Another grep option!

This also tracks back to #6 and #7 in this series, and to be honest, it's more a shell option I really should have known existed. (I’m not proud: some of the reasoning behind these articles is so that you can learn from my “oh, duh” moments.)

As you may recall, we're tracking down a bunch of files with iso-8859-1 characters to convert to utf-8. Things weren't quite as I painted them in the previous posts, as I discovered the directory tree contained a bunch of binary files that I really didn't want to convert. Time to break out the brutal axe and chainsaw combo beloved of shell hackers everywhere, find and xargs.

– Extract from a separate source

Calculated properties

formula  space group  system  method  result
cubic Cu  Fm-3m  Ag solute atom at the (100) surface, unreconstructed, with the step along [011], on the vicinal (9 -1 1) surface with terraces 11.4 Å wide, one Ag per 7.6 Å of step, with Ag in place of a step-edge Cu atom  GGA-PBEsol  height relative to the unrelaxed step edge 0.19 Å; lateral offset from the unrelaxed step edge toward the lower terrace -0.01 Å; nearest Ag–Cu separation 2.59 Å
cubic Ni  Fm-3m  Ag solute atom at the (111) surface, unreconstructed, with the A step (close-packed, with a square microfacet), on the vicinal (557) surface with terraces 12.0 Å wide, one Ag per 7.3 Å of step, with Ag in place of a step-edge Ni atom  GGA-PBEsol  height relative to the unrelaxed step edge 0.22 Å; lateral offset from the unrelaxed step edge toward the lower terrace 0.15 Å; nearest Ag–Ni separation 2.55 Å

find mydir -name '*.html' | xargs grep -l -avx '.*'

Upside, it works.
Massive downside for big directories (mine's probably several million files in a four or five deep tree), that's one process for every smallish group (see xargs --show-limits) of files. And it's freakin' SLOW (literally hours for me).

You may imagine me kicking myself (hey, I'm big enough to admit when I mess up!) when I was checking the man page for grep and found this FAR more elegant solution.

grep -l -r --include '*.html' -avx '.*' mydir

--include '<pattern>' makes grep only check files that match <pattern>. As with find -name, stick the pattern in quotes so the shell doesn't try and match it first. And yes, there's a --exclude as well :D.